The point is, I have been giving the matter some thought.
Fight Club last night we were going over rules, the targets that are ok to hit, among other things. We practiced sparring at 20% speed to work on less power, focusing on combinations, paying attention to fighting to the judges point of view. (This is because if you hit them to get a point, and the judge doesn't see it, you don't get the point, so you could still lose even if you technically score more points or are a better fighter)
After that we did some sparring tournament style.
My observations and thoughts are as such. If was actually kind of interesting to slow things down a bit and not have to worry about just trying to defend myself and attack at full speed. Its good to focus, to look for openings, to be able to try get your foot work down and concentrate on body movement, checking, countering, etc. Even if point sparring is nothing like a fight, I think it can still help you build some of the fundamentals and at least help you get a grasp on the mechanics of a fight. Especially if you've never been in a fight before.
Its very difficult to put into words what I am trying to say, perhaps I'll be able to articulate it at a later point, but for now, I'll just say that even though I think point sparring is for the most part... pointless. (haa) It can still have its uses. I think the trick is to make sure we do not ever confuse sparring the dojo or at tournament with a real fight. When you sparr, it is good to have control and discipline so you do not hurt your partner. I also think this will be good experience for when I want to be a teacher, being able to fight or demonstrate without hurting or overwhelming my students.

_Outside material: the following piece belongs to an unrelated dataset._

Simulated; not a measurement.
{"material": "Ba5Al5Pb", "space_group": "P-6m2 (187)", "method": "Plane-wave PAW DFT in our DFT code, on a perfect, fully ordered crystal, which may really be disordered, or stable only at another pressure or temperature. The main method, r²SCAN, relaxed it at 0 K within its space group, and searched its primitive cell for a lower electronic or magnetic state. Its Fermi surface is in r²SCAN, PBEsol, LAK (the meta-GGA of Lebeda, Aschebrock and Kümmel), HSE06 and r²SCAN with spin–orbit coupling, all from that structure and any moments, with no further search. Spin–orbit coupling is left out unless it's named. The interpolated bands were cut into sheets at a row of energies, for a thermal mean at 295 K, and Chambers's formula was summed over the electrons' semiclassical orbits on them, without magnetic breakdown. Except in any section on phonons, the scattering isn't calculated. Every state is assumed to have either the same mean free path λ or the same relaxation time, whose size then cancels from the weak-field Hall coefficient. In r²SCAN with spin–orbit coupling the sheets are the program's coarser ones, since the run with the usual ones failed.", "definitions": "The Hall tensor R is that of E = (R B) × J, and is negative for electrons. Its mean is a third of its trace. The Hall density is 1/|eR|, from that mean, and counts the carriers only for a single round pocket. ρλ is the resistivity times an equal path, and its mean is that of the mean conductivity. The Hall mobility is the size of the mean R over the mean resistivity, so in an anisotropic metal it mixes directions. It's left out where the anisotropy is extreme, or puts it above the mobility for every choice of axes. The ballistic conductance is per area of the named plane. x lies along a, y in the plane of a and b, and z at right angles to both.", "tests": "Our tests, as shares of a Hall tensor's largest component (or of 0.5e-10 m³/C, if that is more), for assumed scattering: in the main method, finer meshes and sheets moved 4,153 metals' tensors at 0 K by a median 0.2%, nine in ten by 1% or less, and the worst by 56%. Coarser sheets, which stand in where the usual ones fail, moved about 60 mostly small cells' at 295 K by a median of under 1% (the larger ones' by under 2%), and by up to 13%, but for 145% in the most anisotropic. In PBEsol, VASP with BoltzTraP2 repeated 128 cells of up to 8 atoms within a median 3% for equal paths and 5% for equal times, though a tenth were over about 20% off, and the worst 74%. The finer settings moved the mean transverse magnetoresistance at 100 T nm by a median 0.3% of itself and up to 10%, and the coarser ones by up to 7%, where it's over 0.001%. HSE06's k-mesh is twice as coarse as the others', and neither it nor the phonons' meshes were tested.", "lab_check": "Our Hall coefficients missed their lab check, which was fixed beforehand for equal paths. In 15 nonmagnetic compounds at room temperature, two of them silicides and none an aluminide, the main method's differed from the measured ones by a median 61%, with one sign wrong, and 5 of 14 elements' signs were wrong too. For equal times the compounds' differed by 56%, with no sign wrong. With the phonons' own scattering they differed by 39%, with no sign wrong, in the 14 that gave a value. Most of the measurements are of films or were read off figures, and three doubtful ones were left out. Other studies of three of our worst misses, which we looked for only afterwards, differ from those used by up to tenfold and lie nearer to ours, so these figures may overstate our errors up to twofold.", "with_the_phonons'_scattering": "Its phonons weren't calculated, so its stability is unchecked too.", "Hall_coefficient_at_295_K_for_assumed_scattering_1e-10_m3_C": {"r²SCAN": {"equal_mean_free_paths": {"field along a": 12.2, "field along c": -2.29, "mean": 7.35}, "equal_relaxation_times": {"field along a": 8.99, "field along c": -13.7, "mean": 1.44}}, "PBEsol": {"equal_mean_free_paths": {"field along a": 14.8, "field along c": 5.41, "mean": 11.7}, "equal_relaxation_times": {"field along a": 11.9, "field along c": -11.5, "mean": 4.08}}, "LAK": {"equal_mean_free_paths": {"field along a": 14.1, "field along c": -2.49, "mean": 8.54}, "equal_relaxation_times": {"field along a": 9.85, "field along c": -13.4, "mean": 2.1}}, "HSE06": {"equal_mean_free_paths": {"field along a": 11.7, "field along c": -3.72, "mean": 6.59}, "equal_relaxation_times": {"field along a": 9.48, "field along c": -13.9, "mean": 1.69}}, "r²SCAN with spin–orbit coupling": {"equal_mean_free_paths": {"field along a": 11.4, "field along c": -5.22, "mean": 5.86}, "equal_relaxation_times": {"field along a": 8.88, "field along c": -15.9, "mean": 0.626}}}, "its_mean_for_equal_paths": {"sign": "All 5 methods with a value have it positive, though they share that assumption.", "range_across_methods_1e-10_m3_C": 5.84, "as_percent_of_their_mean_size": 73.0}, "from_that_mean": {"r²SCAN": {"sign": "as of holes", "Hall_density_1e22_per_cm3": 0.849, "Hall_density_per_atom": 0.279, "Hall_mobility_for_each_nm_of_path_cm2_V_s": 1.58}, "PBEsol": {"sign": "as of holes", "Hall_density_1e22_per_cm3": 0.535, "Hall_density_per_atom": 0.176, "Hall_mobility_for_each_nm_of_path_cm2_V_s": 2.82}, "LAK": {"sign": "as of holes", "Hall_density_1e22_per_cm3": 0.731, "Hall_density_per_atom": 0.24, "Hall_mobility_for_each_nm_of_path_cm2_V_s": 1.77}, "HSE06": {"sign": "as of holes", "Hall_density_1e22_per_cm3": 0.947, "Hall_density_per_atom": 0.311, "Hall_mobility_for_each_nm_of_path_cm2_V_s": 1.35}, "r²SCAN with spin–orbit coupling": {"sign": "as of holes", "Hall_density_1e22_per_cm3": 1.07, "Hall_density_per_atom": 0.35, "Hall_mobility_for_each_nm_of_path_cm2_V_s": 1.25}}, "by_band_in_r²SCAN_for_equal_paths": {"about": "The bands near the Fermi level, upwards in energy, but for those with next to no part. Two that a screw axis sticks together on a face of the zone count as one.", "bands": [{"percent_of_the_conductivity": 0.0, "part_of_the_mean_Hall_coefficient_1e-10_m3_C": 0.006}, {"percent_of_the_conductivity": 8.6, "part_of_the_mean_Hall_coefficient_1e-10_m3_C": 5.87}, {"percent_of_the_conductivity": 91.4, "part_of_the_mean_Hall_coefficient_1e-10_m3_C": 1.47}]}, "magnetoresistance": {"about": "The rise of the resistivity in a field, in % and to no finer than 0.001, for equal paths. It depends only on the field times the path. A mean is over fields and currents along x, y and z. These values have no lab check.", "transverse_mean": {"r²SCAN": {"100 T nm": 1.3, "1000 T nm": 31.0}, "PBEsol": {"100 T nm": 1.8, "1000 T nm": 38.0}, "LAK": {"100 T nm": 1.0, "1000 T nm": 28.0}, "HSE06": {"100 T nm": 1.1, "1000 T nm": 28.0}, "r²SCAN with spin–orbit coupling": {"100 T nm": 1.4, "1000 T nm": 33.0}}, "longitudinal_mean": {"r²SCAN": {"100 T nm": 0.29, "1000 T nm": 4.2}, "PBEsol": {"100 T nm": 0.61, "1000 T nm": 10.0}, "LAK": {"100 T nm": 0.18, "1000 T nm": 3.1}, "HSE06": {"100 T nm": 0.18, "1000 T nm": 2.9}, "r²SCAN with spin–orbit coupling": {"100 T nm": 0.35, "1000 T nm": 5.7}}, "in_r²SCAN_at_100_T_nm": {"field along x": {"current along x": 0.33, "current along y": 0.95, "current along z": 1.4}, "field along y": {"current along x": 0.94, "current along y": 0.38, "current along z": 1.4}, "field along z": {"current along x": 1.5, "current along y": 1.5, "current along z": 0.15}}}, "Fermi_surface": {"r²SCAN": {"rho_lambda_1e-16_ohm_m2": {"along a": 44.2, "along c": 51.9, "mean": 46.5}, "mean_speed_1e5_m_s": 5.11, "ballistic_conductance_1e15_S_m2": {"(0001)": 0.126, "(10-10)": 0.153, "(11-20)": 0.161, "(10-11)": 0.163}}, "PBEsol": {"rho_lambda_1e-16_ohm_m2": {"along a": 44.7, "along c": 36.3, "mean": 41.5}, "mean_speed_1e5_m_s": 4.47, "ballistic_conductance_1e15_S_m2": {"(0001)": 0.176, "(10-10)": 0.159, "(11-20)": 0.166, "(10-11)": 0.178}}, "LAK": {"rho_lambda_1e-16_ohm_m2": {"along a": 45.3, "along c": 56.0, "mean": 48.4}, "mean_speed_1e5_m_s": 5.18, "ballistic_conductance_1e15_S_m2": {"(0001)": 0.117, "(10-10)": 0.148, "(11-20)": 0.156, "(10-11)": 0.158}}, "HSE06": {"rho_lambda_1e-16_ohm_m2": {"along a": 45.9, "along c": 56.5, "mean": 49.0}, "mean_speed_1e5_m_s": 5.8, "ballistic_conductance_1e15_S_m2": {"(0001)": 0.115, "(10-10)": 0.146, "(11-20)": 0.153, "(10-11)": 0.156}}, "r²SCAN with spin–orbit coupling": {"rho_lambda_1e-16_ohm_m2": {"along a": 45.6, "along c": 49.3, "mean": 46.8}, "mean_speed_1e5_m_s": 4.66, "ballistic_conductance_1e15_S_m2": {"(0001)": 0.132, "(10-10)": 0.15, "(11-20)": 0.157, "(10-11)": 0.162}}}, "at_0_K": {"Hall_coefficient_1e-10_m3_C": {"r²SCAN": {"equal_mean_free_paths": {"field along a": 12.2, "field along c": -0.534, "mean": 7.96}, "equal_relaxation_times": {"field along a": 8.66, "field along c": -13.3, "mean": 1.35}}, "PBEsol": {"equal_mean_free_paths": {"field along a": 10.9, "field along c": 7.64, "mean": 9.82}, "equal_relaxation_times": {"field along a": 10.7, "field along c": -11.2, "mean": 3.38}}, "LAK": {"equal_mean_free_paths": {"field along a": 15.7, "field along c": -2.65, "mean": 9.57}, "equal_relaxation_times": {"field along a": 9.86, "field along c": -13.8, "mean": 1.98}}, "HSE06": {"equal_mean_free_paths": {"field along a": 13.2, "field along c": -4.68, "mean": 7.26}, "equal_relaxation_times": {"field along a": 9.31, "field along c": -14.4, "mean": 1.39}}, "r²SCAN with spin–orbit coupling": {"equal_mean_free_paths": {"field along a": 10.9, "field along c": -0.707, "mean": 7.05}, "equal_relaxation_times": {"field along a": 8.34, "field along c": -15.1, "mean": 0.511}}}, "largest_change_of_a_component_with_finer_meshes_and_sheets_in_r²SCAN": {"equal_mean_free_paths": {"1e-10_m3_C": 0.13, "percent_of_the_largest_component": 1.1}, "equal_relaxation_times": {"1e-10_m3_C": 0.056, "percent_of_the_largest_component": 0.4}}}, "copper_calculated_likewise": {"Hall_coefficient_at_295_K_1e-10_m3_C": {"with_the_phonons'_scattering": {"r²SCAN": -0.399, "PBEsol": -0.389, "RPBE": -0.477}, "equal_mean_free_paths": {"r²SCAN": -0.357, "PBEsol": -0.358, "LAK": -0.35, "HSE06": -0.375}, "equal_relaxation_times": {"r²SCAN": -0.452, "PBEsol": -0.453, "LAK": -0.444, "HSE06": -0.472}}, "transverse_magnetoresistance_at_100_T_nm_percent": {"r²SCAN": 0.027, "PBEsol": 0.027, "LAK": 0.027, "HSE06": 0.028}}, "structure_in_r²SCAN": {"conventional_cell": {"lengths_A": [6.098, 6.098, 11.2261], "angles_deg": [90.0, 90.0, 120.0]}, "primitive_vectors_A": [[6.098, 0.0, 0.0], [-3.049, 5.281, 0.0], [0.0, 0.0, 11.2261]], "fractional_sites": [["Ba", 0.0, 0.0, 0.0], ["Ba", 0.3333, 0.6667, 0.3285], ["Ba", 0.3333, 0.6667, 0.6715], ["Ba", 0.6667, 0.3333, 0.2035], ["Ba", 0.6667, 0.3333, 0.7965], ["Al", 0.0, 0.0, 0.3275], ["Al", 0.0, 0.0, 0.6725], ["Al", 0.8201, 0.1799, 0.5], ["Al", 0.8201, 0.6401, 0.5], ["Al", 0.3599, 0.1799, 0.5], ["Pb", 0.3333, 0.6667, 0.0]]}, "run_times": ["r²SCAN relaxation of the crystal, with a search for lower electronic states, in our DFT code (11 atoms): 104 s on 32 vCPUs (AMD EPYC).", "r²SCAN Fermi sheets at 295 K, with their orbits in a magnetic field, in our DFT code (11 atoms): 236 s on 16 vCPUs (Intel Xeon).", "r²SCAN Fermi sheets at 0 K, with their orbits in a magnetic field, in our DFT code, 2 runs (11 atoms): 22 to 66 s each on 16 vCPUs (Intel Xeon).", "PBEsol Fermi sheets at 295 K, with their orbits in a magnetic field, in our DFT code (11 atoms): 251 s on 16 vCPUs (Intel Xeon).", "PBEsol Fermi sheets at 0 K, with their orbits in a magnetic field, in our DFT code (11 atoms): 15 s on 16 vCPUs (AMD EPYC).", "LAK Fermi sheets at 295 K, with their orbits in a magnetic field, in our DFT code (11 atoms): 138 s on 16 vCPUs (AMD EPYC).", "LAK Fermi sheets at 0 K, with their orbits in a magnetic field, in our DFT code (11 atoms): 23 s on 16 vCPUs (AMD EPYC).", "HSE06 Fermi sheets at 295 K, with their orbits in a magnetic field, in our DFT code (11 atoms): 372 s on 16 vCPUs (Intel Xeon).", "HSE06 Fermi sheets at 0 K, with their orbits in a magnetic field, in our DFT code (11 atoms): 60 s on 16 vCPUs (Intel Xeon).", "r²SCAN with spin–orbit coupling Fermi sheets at 295 K, with their orbits in a magnetic field, in our DFT code, 2 runs (11 atoms): 76 to 278 s each on 16 vCPUs (Intel Xeon).", "r²SCAN with spin–orbit coupling Fermi sheets at 0 K, with their orbits in a magnetic field, in our DFT code (11 atoms): 82 s on 16 vCPUs (Intel Xeon)."]}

With that said, when you practice kicking, punching, kata, etc. Do not hold back, practice your forms like your life depends on it, and if you are ever in a fight for your life, don't hesitate and don't hold back. Work on things like breathing, proper form, and power generation so you can defend yourself if you need to. Take sparring for what it is, and learn what you can from it. There are times when I want to full on contact sparr, which I can sometimes do at the dojo with my upper classmates. Sparring is sparring, a fight is a fight. They are not the same thing. Do not confuse the two, realize that sparring is nothing like a fight and do not train in bad habits and reactions from sparring. The trick is, I'm not 100% sure how to NOT do that yet... I have mentioned my thoughts, what I think you can do to help keep this from happening, but I don't know for certain.
I'm still trying to make sense of my own thoughts on the subject at this point, and how to not practice one as the other, so this post is probably a bit jumbled. But I feel like it is a step in the right direction at least.